Exploring unresolved sideband, optomechanical strong coupling using a single atom coupled to a cavity

TL;DR

This paper investigates a regime in cavity QED where a single atom's motional degree of freedom strongly interacts with the cavity field, leading to novel quantum optomechanical phenomena such as entanglement and anomalous heating.

Contribution

It identifies and analyzes the single-photon optomechanical strong coupling regime in atom-cavity systems considering atomic motion, revealing new quantum effects.

Findings

Strong entanglement between atomic wave-function and photon scattering

Atomic motion can be significantly heated by single-photon scattering

Regime where zero-point motion shifts cavity frequency beyond linewidth

Abstract

A major trend within the field of cavity QED is to boost the interaction strength between the cavity field and the atomic internal degrees of freedom of the trapped atom by decreasing the mode volume of the cavity.
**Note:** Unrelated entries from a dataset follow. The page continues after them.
Computed values

DFT (PBEsol) predicts that a Co2LuGe2(100) slab (I4/mmm) (5.8 Å thick) has a surface energy of 2.10 J/m^2.

DFT (PBEsol) gives a Fe3C-type Pt3Si(100) slab (8.3 Å thick) a surface energy of 1.97 J/m^2.

DFT (PBEsol) gives an Au5Ta(10-10) slab (P-62m) (17.1 Å thick) a surface energy of 1.52 J/m^2.

WC predicts that the (100) surface of Au3Ag (I4/mmm) (8.1 Å film) (remark: doubtful: it includes the strain energy of another functional's geometry) has a surface energy of 1.18 J/m^2.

## monoclinic C<sub>4</sub>H<sub>7</sub>BrINTe<sub>2</sub> (Cc, No. 9), -1% [001] uniaxial strain
PBE0-1/3 results
calculated smallest valence-to-conduction band gap at the same k-point: 4.047 eV

## trigonal ScZrTaO<sub>6</sub> (P-31c, No. 163)
DFT-r2SCAN results
volume: 12.2 Å^3/atom

## SrCaPt4Sb4 (P4mm), +4.5% biaxial strain in the (001) plane
DFT-PBEsol results
remark: doubtful
DOS within ~0.2 eV of E<sub>F</sub>: 0.525 states/eV per atom
E<sub>strained</sub> − E<sub>unstrained</sub>: 22.61 meV/atom

## Ta2W7 (P-3m1), on the lattice of V2W7
BEEF-vdW results
DOS within ~0.2 eV of E<sub>F</sub>: 0.340 states/eV per atom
Calculations on TaVTi2O8 (space group No. 71) with BLYP yield a total magnetic moment per atom of 0.2 μ_B/atom.
Calculations on Cs2PdHgI3Cl3 (space group No. 42) with PW91 yield a volume per atom of 38 Å3/atom.
With LDA, we obtain for an Al-for-Sb substitution (next to 2 S, 1 Se and 3 Te) in Sb2SeSTe (space group No. 10) (substitution level 1/16) (remark: doubtful: it includes the strain energy of another functional's geometry) a ΔE_sub of -1.1 eV.
Calculations on the (100) surface of SiGe (space group C2/m) (12.8 Å film, hydrogen-capped) with PBEsol yield a slab thickness between the outermost non-H nuclei of 10.40 Å and a minimum pair distance r_min (H atoms omitted) of 2.353 Å.
With r²SCAN, we obtain for a neutral W vacancy defect (next to 8 W) in NbW3 (space group No. 123) (32-atom supercell) an electronic DOS in a window of about ±0.4 eV centered on the Fermi energy of 0.539 states/eV per atom.
Calculations on the (11-20) surface of InAl2N3 (space group P3m1) (9.8 Å film) with PBE yield an ionisation energy of 5.2 eV.
Calculations on AuCuSn2 (010) (space group No. 58) (d_slab = 10.8 Å) with PET-OMat-S (machine-learned potential) yield a γ_surf of 0.6 J/m^2.
With PBE, we obtain for a Zr-for-Nb substitution in half-Heusler niobium iron antimonide (substitution level 1/8) a ΔE_sub of -0.3 eV.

compound  space group  theory  result
(010) Zn₁₆Cd₁₆OTe₃₁ surface  Cmm2  r²SCAN  γ_surf 0.5 J m⁻²
Hf5In7Ga5Sn3  F222  DFT-LDA  modulus of rigidity (G) 62 GPa; Young's modulus 155 GPa
Cu₃Gd₁₂BaO₂₃F  P1  HSE  volume per atom 14 Å^3/atom
Ir₁₂Pa₄K₅Si₁₂  Cmmm  r2SCAN+rVV10  volume per atom 23 Å^3/atom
Simulation summary

## rhombohedral Au3Pt9Sb16Y3Zr9 (R3m, no. 160)
r2SCAN meta-GGA results
theoretical density: 9.01 g/cm³
energy above the convex hull of competing phases: 113 meV per atom
cohesive energy of the solid: 4.99 eV per atom

## tetragonal AsLaSb9 (P4/nmm, no. 129)
DFT (PBEsol) results
theoretical density: 7.04 g/cm³
energy above the convex hull of competing phases: 45 meV per atom
electronic density of states at the Fermi level N(E_F): 0.50 per eV per atom

## Li19Cu2Zn3Si8 (P-4)
DFT (PBEsol) results
theoretical density: 2.67 g/cm³
energy above the convex hull of competing phases: 16 meV per atom
electronic density of states at the Fermi level N(E_F): 0.23 per eV per atom

## trigonal KPrSnTe3 (P3m1, no. 156)
r2SCAN+rVV10 results
theoretical density: 5.24 g/cm³
energy above the convex hull of competing phases: 29 meV per atom

## TiRuP4 (P2/m)
HSE06 hybrid DFT results
theoretical density: 4.93 g/cm³
energy above the convex hull of competing phases: 313 meV per atom

## trigonal Au5K3Pd (P-3m1, no. 164)
r2SCAN meta-GGA results
theoretical density: 10.12 g/cm³
energy above the convex hull of competing phases: -3 meV per atom
cohesive energy of the solid: 2.98 eV per atom
electronic density of states at the Fermi level N(E_F): 0.23 per eV per atom

## orthorhombic Al2MnNi (Pmma, no. 51)
r2SCAN meta-GGA results
theoretical density: 5.45 g/cm³
energy above the convex hull of competing phases: 37 meV per atom
cohesive energy of the solid: 4.23 eV per atom
electronic density of states at the Fermi level N(E_F): 0.39 per eV per atom

## LiMo2N3 (P63/mcm)
r2SCAN meta-GGA results
theoretical density: 7.05 g/cm³
energy above the convex hull of competing phases: -111 meV per atom
cohesive energy of the solid: 5.30 eV per atom
electronic density of states at the Fermi level N(E_F): 0.13 per eV per atom

## trigonal Ga2HgS2Si6 (P-3m1, no. 164)
r2SCAN+rVV10 results
theoretical density: 3.92 g/cm³
cohesive energy of the solid: 4.04 eV per atom

## cubic CrScSnV (F-43m, no. 216)
r2SCAN meta-GGA results
theoretical density: 6.10 g/cm³
energy above the convex hull of competing phases: 33 meV per atom
cohesive energy of the solid: 4.19 eV per atom

## tetragonal Nb4O10Ta9 (P4/mmm, no. 123)
r2SCAN meta-GGA results
theoretical density: 11.92 g/cm³
energy above the convex hull of competing phases: 48 meV per atom
cohesive energy of the solid: 7.33 eV per atom
electronic density of states at the Fermi level N(E_F): 0.40 per eV per atom

## LiRhO2 (Fd-3m)
r2SCAN meta-GGA results
theoretical density: 6.18 g/cm³
energy above the convex hull of competing phases: 8 meV per atom
cohesive energy of the solid: 4.59 eV per atom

In such systems, it is natural to achieve strong atom-cavity coupling, where the coherent interaction strength exceeds the cavity linewidth, while the linewidth exceeds the atomic trap frequency. While most work focuses on coupling of photons to the internal degrees of freedom, additional rich dynamics can occur by considering the atomic motional degree of freedom as well. In particular, we show that such a system is a natural candidate to explore an interesting regime of quantum optomechanics, where the zero-point atomic motion yields a cavity frequency shift larger than its linewidth (so-called single-photon optomechanical strong coupling), but simultaneously where the motional frequency cannot be resolved by the cavity. We show that this regime can result in a number of remarkable phenomena, such as strong entanglement between the atomic wave-function and the scattering properties of single incident photons, or an anomalous mechanism where the atomic motion can significantly heat up due to single-photon scattering, even if the atom is trapped tightly within the Lamb-Dicke limit.